Check each of these statements against the text on presidential debates and reply yes or no for each, quoting the exact words that decide it. 1. Kerry lost ground in the race as a result of the first debate. 2. The encounter lasts 90 minutes. 3. Candidates need only a few hours of practice before the actual debate.

**TEXT PROVIDED**:
══════

Fred Barnes: It's Time to Dump the Debates
LET'S GET RID OF PRESIDENTIAL DEBATES. They don't bring out or test the characteristics and skills we want in a president. They take up days and days of practice before the actual debate, then dominate the campaign with sound bites from the 90-minute encounter for days afterwards. They often trivialize the issues in the campaign and reduce the candidates to robots repeating stump rhetoric or to comics in search of one-liners to zing their foe.
What did we learn in the debates this fall between President Bush and John Kerry? Not much. In reaction shots on TV in the first debate, we saw Bush grimace and scowl and frown. Kerry gained ground in the race as a result. In the third debate, Kerry made a gratuitous and nasty reference to Vice President Cheney's daughter Mary as a lesbian. Kerry lost ground as a result. Is this what campaigns for the presidency should turn on? The answer is no.

══════

**INFORMATION SHOWN**:

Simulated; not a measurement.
{"formula": "Cs3Rb3Zn2O5", "space_group": "Cm", "property": "electric field gradients and quadrupole couplings", "method": {"name": "r²SCAN", "program": "dft", "known_error": "In our tests on 74 crystals, 83 quadrupole couplings of various elements lay typically 10% from the measured ones, and within 25% four times in five, though small ones can be far off."}, "notes": ["The gradients are for atoms at rest. Vzz is the tensor's principal value of largest size. A coupling is the size of eQVzz/h, for the isotope's tabulated quadrupole moment Q (Stone, IAEA, INDC(NDS)-0833, 2021). A site's number counts its element's sites in the structure's order.", "The remaining notes are on the crystal's structure and ground state.", "The gap of an oxide of Zn, Cd, In or tetravalent Sn in r²SCAN is often half the real one."], "caution": "Some of these results are doubtful; see the notes after them.", "structure": {"cell": {"a": 7.216, "b": 12.195, "c": 7.072, "beta": 94.92}, "sites": [["Cs", "2a", 0, 0, 0], ["Cs", "4b", 0.1504, 0.2595, 0.3262], ["Rb", "2a", 0.3002, 0, 0.6498], ["Rb", "4b", 0.1483, 0.2824, 0.8196], ["Zn", "2a", 0.448, 0, 0.1457], ["Zn", "2a", 0.8332, 0, 0.5257], ["O", "2a", 0.5907, 0, 0.3888], ["O", "4b", 0.3615, 0.1321, 0.0321], ["O", "4b", 0.4458, 0.3676, 0.6073]], "relaxed_in": "r²SCAN", "starting_structure": "a calculated one from the Open Quantum Materials Database"}, "values": {"sites": {"Cs1": {"Vzz_1e21_V_per_m2": -4.74, "asymmetry": 0.93, "isotope": "133Cs", "quadrupole_coupling_size_MHz": 0.393, "highest_NQR_line_MHz": 0.076}, "Cs2": {"Vzz_1e21_V_per_m2": -4.74, "asymmetry": 0.62, "isotope": "133Cs", "quadrupole_coupling_size_MHz": 0.393, "highest_NQR_line_MHz": 0.081}, "Rb1": {"Vzz_1e21_V_per_m2": 5.12, "asymmetry": 0.97, "isotope": "87Rb", "quadrupole_coupling_size_MHz": 16.5, "highest_NQR_line_MHz": 9.48}, "Rb2": {"Vzz_1e21_V_per_m2": -4.41, "asymmetry": 0.5, "isotope": "87Rb", "quadrupole_coupling_size_MHz": 14.2, "highest_NQR_line_MHz": 7.42}, "Zn1": {"Vzz_1e21_V_per_m2": 20.2, "asymmetry": 0.17, "Vzz_axis": "at 88° to its shortest bond (to O)", "isotope": "67Zn", "quadrupole_coupling_size_MHz": 59.5, "highest_NQR_line_MHz": 17.7}, "Zn2": {"Vzz_1e21_V_per_m2": 20.3, "asymmetry": 0.19, "Vzz_axis": "at 88° to its shortest bond (to O)", "isotope": "67Zn", "quadrupole_coupling_size_MHz": 59.8, "highest_NQR_line_MHz": 17.8}, "O1": {"Vzz_1e21_V_per_m2": -7.56, "asymmetry": 0.93, "isotope": "17O", "quadrupole_coupling_size_MHz": 4.68, "highest_NQR_line_MHz": 1.25}, "O2": {"Vzz_1e21_V_per_m2": 5.23, "asymmetry": 0.45, "isotope": "17O", "quadrupole_coupling_size_MHz": 3.24, "highest_NQR_line_MHz": 0.937}, "O3": {"Vzz_1e21_V_per_m2": 5.04, "asymmetry": 0.58, "isotope": "17O", "quadrupole_coupling_size_MHz": 3.12, "highest_NQR_line_MHz": 0.884}}}, "ground_state": {"method": "r²SCAN", "program": "dft", "energy_above_hull_meV_per_atom": 14, "magnetic_order": "none"}, "notes_on_the_results": {"notes": ["Where the asymmetry is near 1, Vzz's sign and axis say little."]}, "run_times": {"this_property": ["r²SCAN single point with electric field gradients (13 atoms, 120 k-points): 50 s on 4 vCPUs (Intel Xeon)."]}}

══════

**ANSWER TO THE PROBLEM**:
1. No: "Kerry gained ground in the race as a result."
2. Yes: "the 90-minute encounter"
3. No: "They take up days and days of practice before the actual debate"